Nesting is normally what pregnant women do when they are preparing for the arrival of a baby.
I can't stop nesting- and no... I'm not pregnant.... I'm unemployed and have a horrible addiction to cleaning, organizing and making our home feel homey. It's been about a month and a half since I left my job at Lighthouse, where I learned so many things and met amazing people through that wonderful and God-filled oasis. However, I knew God was calling me to use my gifts and passions in a different form... that I've partially found in coaching--and I'm still trying to figure out what else to pair it with. Andrew has been so gracious in allowing me to leave my job to figure out what I truly want and what I'm called to do in this earthly life.
What have I been doing with all my free time? It's really amazing how every day gets filled with something. We have our cute little puppy Chloe that needs constant attention and exercising... grocery shopping, planning dinners for the week, cleaning, laundry, coaching every day (which is the highlight of my day:)) and lunch with friends seems to fill my week pretty well. I have also been substitute teaching at Eastern Christian, which I absolutely LOVE! I secretly hope teachers call out so I can get called in.

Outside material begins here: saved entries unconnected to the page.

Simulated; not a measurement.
{"formula": "Zr2CoNi", "space_group": "P-1", "property": "plasma frequency and Fermi velocity", "method": {"name": "r²SCAN", "program": "The DFT code and BoltzTraP2 26.3.1", "known_error": "In our tests on 28 metals, its plasma frequencies missed the measured ones by 13% in the median and were mostly too high, most of all in the magnets Fe and FeSn, at 1.7 and 2.6 times the measured."}, "notes": ["BoltzTraP2 interpolated the bands from 9005 irreducible k-points. The sums over the Fermi surface are at 300 K, without spin–orbit coupling. The plasma frequency is Drude's, unscreened. All electrons are taken to have one mean free path λ, which isn't calculated. Correlations that make electrons heavier are left out.", "These are the figures of the magnetic order that is given, and can change much with that order.", "The remaining notes are on the crystal's structure and ground state.", "r²SCAN puts the magnetic metals Cr, Fe and Co too low in energy beside many of their compounds, so one that has been made can seem unstable, most of all where that element is among its competing phases."], "caution": "The crystal's structure or ground state is in some doubt; see the notes after the results.", "structure": {"cell": {"a": 4.992, "b": 5.148, "c": 5.294, "alpha": 79.19, "beta": 75.91, "gamma": 84.65}, "sites": [["Zr", "2i", 0.1704, 0.2261, 0.0312], ["Zr", "2i", 0.2641, 0.6696, 0.3898], ["Co", "2i", 0.3666, 0.7139, 0.8666], ["Ni", "2i", 0.2556, 0.1196, 0.544]], "relaxed_in": "r²SCAN", "starting_structure": "a calculated one from the Alexandria database"}, "values": {"plasma_frequency_eV": 2.36, "rms_fermi_velocity_1e5_m_per_s": 2.21, "resistivity_times_mean_free_path_1e-16_ohm_m2": 21.5, "lowest_plasma_frequency_eV": 2.23, "highest_plasma_frequency_eV": 2.58, "resistivity_times_mean_free_path_along_best_axis_1e-16_ohm_m2": 18.1, "resistivity_times_mean_free_path_along_worst_axis_1e-16_ohm_m2": 24.5}, "ground_state": {"method": "r²SCAN", "program": "dft", "energy_above_hull_meV_per_atom": 103, "magnetic_order": "antiferromagnetic", "kind_of_order_is_decided_in_this_method": false}, "notes_on_the_results": {"notes": ["The plasma frequency is 2.58 eV at 23° from a, 2.26 at 2° from [1−1−1] and 2.23 at 9° from [01−1], with a root mean square of 2.36. On their own k-mesh, these sums have 0.71 states per eV and atom at the Fermi level.", "The resistivity times λ is 18.1 × 10⁻¹⁶ Ω m² at 22° from [111], 22.8 at 20° from the normal to the ab plane and 24.5 at 19° from the normal to the ac plane, with a harmonic mean of 21.5.", "The remaining notes are on the crystal's structure and ground state.", "Another structure of this formula, one from the Materials Project in space group Amm2, lies 56 meV per atom below the crystal.", "The magnetic order is undecided, since the lowest states are too close to rank with confidence. DFT often gives a metal weak moments that the real one lacks, so this one's may not be real."]}, "run_times": {"this_property": ["r²SCAN single point with band energies, 45 runs (16 atoms, 384 k-points, spin-polarised): from 76 s (bands at 360 k-points) to 5.0 min (bands at 361 k-points) on 16 vCPUs, summing to 1.9 h.", "BoltzTraP2, band interpolation and Boltzmann transport, 3 runs (16 atoms, 20 bands): from 4 s (162 irreducible k-points) to 10 s (1,156 irreducible k-points) on 4 vCPUs (Intel Xeon), summing to 19 s.", "BoltzTraP2, band interpolation and Boltzmann transport, 2 runs (16 atoms, 20 bands): 24 s (3,193 irreducible k-points) and 3.2 min (9,005 irreducible k-points) on 32 vCPUs.", "Together these used 32 vCPU-hours."]}}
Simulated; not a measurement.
{"formula": "Sr5Ag2Ga", "space_group": "I4/mcm", "property": "magnetic moments under pressure", "method": {"name": "r²SCAN, from cells of slightly less and more volume with the shape and atoms relaxed, at 0 K", "program": "dft", "known_error": "In our tests of r²SCAN on three strongly magnetic metals, the net moment's fall with pressure was within 12% of the measured one in two of them, but three times too small in YFe₂, and in 29 crystals whose d ln m/d ln V was 1 or more, another meta-GGA found no magnetic order in half, and typically differed by a factor of two in the rest."}, "caution": "The crystal's structure or ground state is in some doubt; see the notes after the results.", "structure": {"cell": {"a": 8.462, "c": 15.837}, "sites": [["Sr", "4c", 0, 0, 0], ["Sr", "16l", 0.1739, 0.6739, 0.1451], ["Ag", "8h", 0.3824, 0.8824, 0], ["Ga", "4a", 0, 0, 0.25]], "relaxed_in": "r²SCAN", "starting_structure": "a calculated one from the Alexandria database"}, "values": {"log_moment_slope_with_log_volume": -0.96, "hydrostatic_bulk_modulus_GPa": 24.8}, "ground_state": {"method": "r²SCAN", "program": "dft", "energy_above_hull_meV_per_atom": 9, "magnetic_order": "ferromagnetic", "kind_of_order_is_decided_in_this_method": false}, "notes_on_the_results": {"notes": ["With 2% less and more volume (steps of 0.02 in ln V), and the shape and atoms relaxed, in the same magnetic order, the pressure changes by +0.51 and −0.48 GPa, which is a bulk modulus of 24.8 GPa. Each 1% of volume changes a by 0.29% and c by 0.43%.", "The integral of the spin density's size, which is 0.08 μB per atom, changes by +2.34% when squeezed and by −1.49% when stretched, so d ln m/d ln V is −0.96. The net moment changes by +0.013 and −0.010 μB per formula unit.", "The remaining notes are on the crystal's structure and ground state.", "The magnetic order is undecided, since a rougher run with opposed spins, which are slight within the atomic spheres, ended near or below parallel spins and wasn't followed up. DFT often gives a metal weak moments that the real one lacks, so this one's may not be real."]}, "run_times": {"this_property": ["r²SCAN relaxation in a fixed cell, 5 runs (16 atoms, 200 k-points, spin-polarised): from 45 s (2 steps) to 1.8 min (1 step) on 16 vCPUs, summing to 5.9 min."]}}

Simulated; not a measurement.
{"formula": "Nb2CoB2", "space_group": "P4/mbm", "property": "orbital make-up of the electronic states", "method": {"name": "r²SCAN, with Löwdin's projections of the states", "program": "our DFT code", "known_error": "In our tests on 61 crystals, our DFT code and VASP agreed within 0.05 eV on a centre and 1 point on a share nine times in ten, but another choice of orbitals often changes a share by 10 to 60% of itself, and typically moves a centre by 0.1 eV, or by 0.3 for an early metal's d and 0.7 for a metal's p."}, "notes": ["Our DFT code projects the states on free atoms' orbitals, made orthogonal by Löwdin's method, and our own script averages over energy, so counts and shares are approximate.", "A shell's centre is the mean energy of the middle 80% of its filled states, over all its element's atoms, and its marks are the means around their 10% and 90% points. Its count includes its share of the bonds, so a formally empty shell has one too.", "Energies are from the Fermi level, and states are counted down to −12 eV, or −17 for Nb 4d and B 2p. A shell may have gaps between its marks, so its centre is a mean and needn't be a level. Weight in a distant band can pull a mark far out, and the centre too.", "Densities of states are of both spins, and are converged to about 5%, except beside narrow peaks and in dips. Those at the Fermi level are averaged over about 0.1 eV, so beside a steep edge they take in its tail.", "The rest of the states lies in shells that aren't named, such as most elements' outer s, or in no orbital, as between the atoms. Most metals' empty p shells aren't projected on, so their neighbours' counts and shares take in part of that weight.", "The remaining notes are on the crystal's structure and ground state.", "r²SCAN puts the magnetic metals Cr, Fe and Co too low in energy beside many of their compounds, so one that has been made can seem unstable, most of all where that element is among its competing phases.", "r²SCAN can give a metal moments that are too large, or that the real one lacks, and can choose the wrong order."], "values": {"filled_shells": {"Nb 4d": {"electrons_per_atom": 4.2, "centre_eV": -3.41, "lower_mark_eV": -7.2, "upper_mark_eV": -1.0}, "Co 3d": {"electrons_per_atom": 7.6, "centre_eV": -3.21, "lower_mark_eV": -4.9, "upper_mark_eV": -1.6}, "B 2p": {"electrons_per_atom": 2.6, "centre_eV": -4.09, "lower_mark_eV": -7.4, "upper_mark_eV": -1.8}}, "states_at_the_fermi_level_per_eV_per_atom": 0.31, "mean_states_per_eV_per_atom_in_ranges_from_the_fermi_level": {"−1.5 to 0 eV": 0.33, "−0.3 to 0 eV": 0.3, "0 to 0.3 eV": 0.39, "0 to 1.5 eV": 0.62}, "shares_at_the_fermi_level_percent": {"Nb 4d": 66, "Co 3d": 17, "B 2p": 12, "the rest": 5}, "states_at_the_fermi_level_per_eV_per_atom_of_its_element": {"Nb 4d": 0.51, "Co 3d": 0.27, "B 2p": 0.088}}, "structure": {"cell": {"a": 5.866, "c": 3.292}, "sites": [["Nb", "4g", 0.1817, 0.6817, 0], ["Co", "2b", 0, 0, 0.5], ["B", "4h", 0.3922, 0.8922, 0.5]], "relaxed_in": "r²SCAN", "starting_structure": "a calculated one from the Alexandria database"}, "ground_state": {"method": "r²SCAN", "program": "our DFT code", "energy_above_hull_meV_per_atom": 17, "magnetic_order": "ferromagnetic"}, "notes_on_the_results": {"notes": ["Within 1.5 eV of the Fermi level the density of states, per eV and atom and averaged over about 0.1 eV, is highest (0.87) at +0.85 eV. Within 1.5 eV of the Fermi level it is lowest (0.20) at −0.45 eV."]}, "run_times": {"this_property": ["Our DFT code, r²SCAN single point with density of states (10 atoms, 396 k-points, 2,420-point k-mesh for the density of states, spin-polarised): 29 s on 16 vCPUs (AMD EPYC)."]}}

I've also been reading... a ton- and for someone who hated to read in high school and college, I feel pretty cool that I have three books that I'm currently reading and recommend to everyone!
Bread and Wine by Shauna Niequist
Sacred Marriage by Gary Thomas
The Great Gatsby by F. Scott Fitzgerald
Also my devotional that I'm reading is Simply Sacred by Gary Thomas (he was the speaker for the Lighthouse banquet this year and I'm hooked on his books).
I have no idea where I will end up, but what I've learned is that a career does not define who I am as a person. I am a child of God, a daughter, sister, wife, aunt, coach, and friend. God blessed me with a life I did not deserve, my aim is to glorify Him in whatever I do. Even in being a stay at home wife for the time being. I tend to worry and get nervous that I will never find another job- which when I say that out loud, I know it's not true. I trust that the Lord has a bigger plan for me that I can't see yet.
This season I'm in is beautiful. I need only be still.